County officials taking steps to improve business climate at Point
Gloucester officials are taking a number of steps to improve economic development in the county, a speaker said during a town hall meeting Tuesday night.
Douglas Meredith, Gloucester’s economic development director, said plans are in the works to benefit the entire county such as an improved website and enhanced marketing efforts, with certain components, like a village type plan, being suggested for Gloucester Point.
The village plan, Meredith said, would be aimed at "connectivity," better linking neighborhoods and helping keep some local traffic off busy Route 17. "You’ve got to look long term," he said.
Meredith was one of the invited speakers during a town hall meeting at Abingdon Elementary School, which was hosted by Gloucester Point district supervisor Robert "Bobby" Crewe.

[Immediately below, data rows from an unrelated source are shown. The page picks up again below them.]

Calculated properties

compound & system & theory & remark & result \\
\hline
bare tungsten(110) & reaction Ru(EtCp)2 → C14H17Ru* + H* (by C-H scission; Ru(EtCp)2 = bis(ethylcyclopentadienyl)ruthenium) at a full inhibitor layer of butanal (bound by butanal → C4H7O* + ½ H2; 4.0 per nm²), less one molecule per cell,, cell footprint 1.48 nm² & r2SCAN+rVV10 & not checked against measurements & ΔE‡ relative to the separated reactants -0.31 eV; activation barrier relative to the adsorbed state 0.67 eV; TS energy on the inhibited surface relative to that on the uninhibited surface, each at its best site 3.71 eV; reaction energy with the products still adsorbed, referenced to the separated reactants -1.15 eV \\
amorphous SiO$_2$ surface bearing 4.1 OH groups per nm² & reaction O-[C3H9Si]* + Ir(acac)3 → O-Ir(acac)2* + [C3H9Si]acac (Ir(acac)3 = tris(acetylacetonato)iridium) at a full inhibitor layer of (dimethylamino)trimethylsilane (bound by SiMe3(NMe2) + H* → SiC3H9* + C2H7N; 2.8 per nm²), cell footprint 1.45 nm² & rev-vdW-DF2//r2SCAN+rVV10 & not checked against measurements; from a constrained structure, not a true saddle; one patch of a glass that a learned potential made; the slab has a lower form & ΔE‡ relative to the separated reactants 4.40 eV \\
amorphous Al$_2$O$_3$ surface bearing 7.2 OH groups per nm² & reaction [C2H3O2]* + WF6 → F* + [C2H3O2]WF5* at a full inhibitor layer of acetic acid (bound by AcOH + OH* → C2H3O2* + H2O; 5.4 per nm²), cell footprint 1.11 nm² & ωB97M-V//r2SCAN+rVV10 & not checked against measurements; an unconfirmed saddle; one patch of a glass that a learned potential made; other bonds change too; the reference layer relaxed to a lower form; the slab has a lower form & ΔE‡ relative to the separated reactants 0.88 eV; activation barrier relative to the adsorbed state 1.38 eV \\
bare Cu(111) & reaction Ru(EtCp)2 → C14H17Ru* + H* (by C-H scission; Ru(EtCp)2 = bis(ethylcyclopentadienyl)ruthenium) at a full inhibitor layer of ethanethiol (bound by EtSH → C2H5S* + ½ H2; 6.1 per nm²), less one molecule per cell,, 1.48 nm² cell & optB88-vdW//r2SCAN+rVV10 & not checked against measurements & ΔE‡ relative to the separated reactants 0.81 eV; activation barrier relative to the adsorbed state 1.82 eV; TS energy on the inhibited surface relative to that on the uninhibited surface, each at its best site 0.64 eV; reaction energy with the products still adsorbed, referenced to the separated reactants 0.37 eV \\
amorphous TiO$_2$ surface bearing 4.1 OH groups per nm² & reaction MoCl5 → MoCl4* + Cl* at a full inhibitor layer of butylphosphonic acid (bound by BuPO3H2 + OH* → PC4H10O3* + H2O; 3.4 per nm²), cell footprint 1.46 nm² & r2SCAN+rVV10 & not checked against measurements; a higher saddle may lie on the way; an unconfirmed saddle; one patch of a glass that a learned potential made & ΔE‡ relative to the separated reactants 0.60 eV; activation barrier relative to the adsorbed state 1.34 eV; TS energy on the inhibited surface relative to that on the uninhibited surface, each at its best site 2.01 eV \\
fluorosilicate glass (SiOF) with 7% F (modelled as Si36F8O68) & reaction Si-F + HBr → Si-Br + HF of one molecule with one Si-F bond, lowest found in a search over such bonds & PBE0-D3(BJ) on r2SCAN+rVV10 geometries & barely checked against measurements; the glass is a bond-switching model; probably about 0.2 eV too low, to judge by coupled cluster on molecules & TS energy (relative to the isolated molecule and bare glass) 1.43 eV \\
bare ruthenium(0001) & reaction HfCp2Cl2 → Hf(C5H5)2Cl* + Cl* (HfCp2Cl2 = dichlorobis(cyclopentadienyl)hafnium) at a full inhibitor layer of (dimethylamino)trimethylsilane (bound by SiMe3(NMe2) → SiC5H14N* + ½ H2; 1.9 per nm²), cell footprint 1.57 nm² & optB88-vdW//r2SCAN+rVV10 & not checked against measurements; an unconfirmed saddle; the inhibitors move aside, over an unknown barrier & ΔE‡ relative to the separated reactants 0.10 eV; activation barrier relative to the adsorbed state 0.81 eV; TS energy on the inhibited surface relative to that on the uninhibited surface, each at its best site 1.63 eV \\
a-SiCN:H with 21 at.% H (modeled as Si$_{46}$N$_{32}$C$_{26}$H$_{28}$) & reaction Si-N + HF → Si-F + H-N of one molecule with one Si-N bond, lowest value found among bonds of this type & r2SCAN on r2SCAN+rVV10 geometries & barely checked against measurements; the glass is a bond-switching model; this glass's gap and easiest reactions may be those of defects; probably about 0.2 eV too low, to judge by coupled cluster on molecules & TS energy (relative to the isolated molecule and bare glass) -0.10 eV \\
amorphous WO3 with 4.1 OH per nm² (a model of tungsten's native oxide) & reaction O-H* + Ru(tmm)(CO)3 → O-Ru(CO)3(tmm·H)* (Ru(tmm)(CO)3 = tricarbonyl(trimethylenemethane)ruthenium) at a full inhibitor layer of acetic acid (bound by AcOH + OH* → C2H3O2* + H2O; 3.4 per nm²), 1.46 nm² cell & r2SCAN+rVV10 & not checked against measurements; an unconfirmed saddle; one patch of a glass that a learned potential made & ΔE‡ relative to the separated reactants 0.74 eV; activation barrier relative to the adsorbed state 1.52 eV; TS energy on the inhibited surface relative to that on the uninhibited surface, each at its best site 0.52 eV \\
β-Si$_3$N$_4$(0001) with 6.0 × 10¹⁴ cm⁻² OH and 6.0 × 10¹⁴ cm⁻² NH & reaction O-[C4H12NSi]* + Hf(NMe2)4 → O-Hf(NMe2)3* + [C4H12NSi]NMe2 (Hf(NMe2)4 = tetrakis(dimethylamido)hafnium) at a full inhibitor layer of bis(dimethylamino)dimethylsilane (bound by SiMe2(NMe2)2 + H* → SiC4H12N* + C2H7N; 2.0 per nm²), less one molecule per cell,, cell footprint 1.50 nm² & ωB97M-V//r2SCAN+rVV10 & not checked against measurements; a structure isn't fully relaxed; from a constrained structure, not a true saddle; the slab has a lower form; the true top may be higher & ΔE‡ relative to the separated reactants 0.66 eV; activation barrier relative to the adsorbed state 1.86 eV \\
amorphous Si4O5N2 & reaction Si-O + NH3 → Si-NH2 + H-O of one molecule with one Si-O bond, at one 1.61 Å bond picked as typical, with the attacked Si bonded to 3 O and 1 N, and the leaving O to 2 Si at an angle of 149° to the bond & r2SCAN+rVV10 & barely checked against measurements; a learned potential made the glass; probably about 0.2 eV too low, to judge by coupled cluster on molecules & TS energy (relative to the isolated molecule and bare glass) 2.68 eV; reaction barrier measured from the molecule's most stable state beside the bond 2.44 eV \\
a-SiOₓ (x = 1.5, Si$_{44}$O$_{66}$ model) & reaction Si-Si + H2O → Si-OH + H-Si of one molecule with one Si-Si bond, cleaving one typical 2.31 Å bond, attacked Si center with 1 O and 3 Si ligands, leaving Si with 3 O and 1 Si, angles to the bond at the leaving atom 105°, 111° and 116° & PBE0-D3(BJ) on r2SCAN+rVV10 geometries & barely checked against measurements; the glass is a bond-switching model; other bonds change too; probably about 0.2 eV too low, to judge by coupled cluster on molecules & TS energy (relative to the isolated molecule and bare glass) 2.05 eV; reaction barrier measured from the molecule's most stable state beside the bond 2.59 eV \\
amorphous HfO$_2$ bearing 6.7 fluorine atoms per square nanometer & reaction F* + aniline → NHPh* + HF, cell footprint 1.19 nm² & rev-vdW-DF2//r2SCAN+rVV10 & r2SCAN+rVV10 missed its lab check on barriers; one patch of a glass that a learned potential made; the slab has a lower form & ΔE‡ relative to the separated reactants 0.83 eV \\
Cu2O(100) with 5.6 bridging OH per nm² (a model of copper's native oxide) & reaction [C2H5O]* + Ru(EtCp)2 → EtCp* + [C2H5O]Ru(EtCp) (Ru(EtCp)2 = bis(ethylcyclopentadienyl)ruthenium) at a full inhibitor layer of ethanol (bound by EtOH + OH* → C2H5O* + H2O; 5.6 per nm²), less one molecule per cell,, 1.43 nm² cell & rev-vdW-DF2//r2SCAN+rVV10 & not checked against measurements; from a constrained structure, not a true saddle & ΔE‡ relative to the separated reactants 4.27 eV; activation barrier relative to the adsorbed state 4.85 eV \\
bare TiN(100) slab & reaction Ru(dmbd)(CO)3 → Ru(CO)3* + dmbd* (Ru(dmbd)(CO)3 = tricarbonyl(2,3-dimethylbutadiene)ruthenium) at a full inhibitor layer of trimethoxy(propyl)silane (bound by Si(nPr)(OMe)3 → SiC5H13O2* + CH3O*; 1.7 per nm²), less one molecule per cell,, cell footprint 1.78 nm² & rev-vdW-DF2//r2SCAN+rVV10 & not checked against measurements; an unconfirmed saddle & ΔE‡ relative to the separated reactants -0.10 eV; activation barrier relative to the adsorbed state 1.07 eV; TS energy on the inhibited surface relative to that on the uninhibited surface, each at its best site 0.39 eV \\
amorphous Ta$_2$O$_5$ surface bearing 4.7 OH groups per nm² & reaction O-H* + HfCp(OMe)3 → O-Hf(C5H5)(OMe)2* + MeOH (HfCp(OMe)3 = (cyclopentadienyl)trimethoxohafnium), cell footprint 1.27 nm² & r2SCAN+rVV10 & this method missed its lab check on barriers; one patch of a glass that a learned potential made; the slab has a lower form & ΔE‡ relative to the separated reactants -1.74 eV \\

This was the third meeting held by Crewe in recent months as an attempt to spur business development in the lower county.
More businesses in the lower county must become active in supporting commercial growth here, Crewe said. He encouraged the dozen people in attendance to try to bring friends and other business owners with them to Crewe’s next town hall meeting in September.
Although specifics have not been announced, Meredith said that Gloucester may explore "incubators," or business development sites. Meredith said that it is important for there to be more public-private partnerships to help trigger business growth here.
Crewe said that the lower county might benefit from the formation of a business association. He said that the Gloucester Economic Development Authority has several committees exploring projects at this time, with a Gloucester Point committee possibly to discuss the business association at some point.
Looking a bit farther up the county, Meredith said that the Gloucester Business Park at White Marsh is mostly filled with tenants. A seven-acre site is being held back, he said, to accommodate a larger business at a future time.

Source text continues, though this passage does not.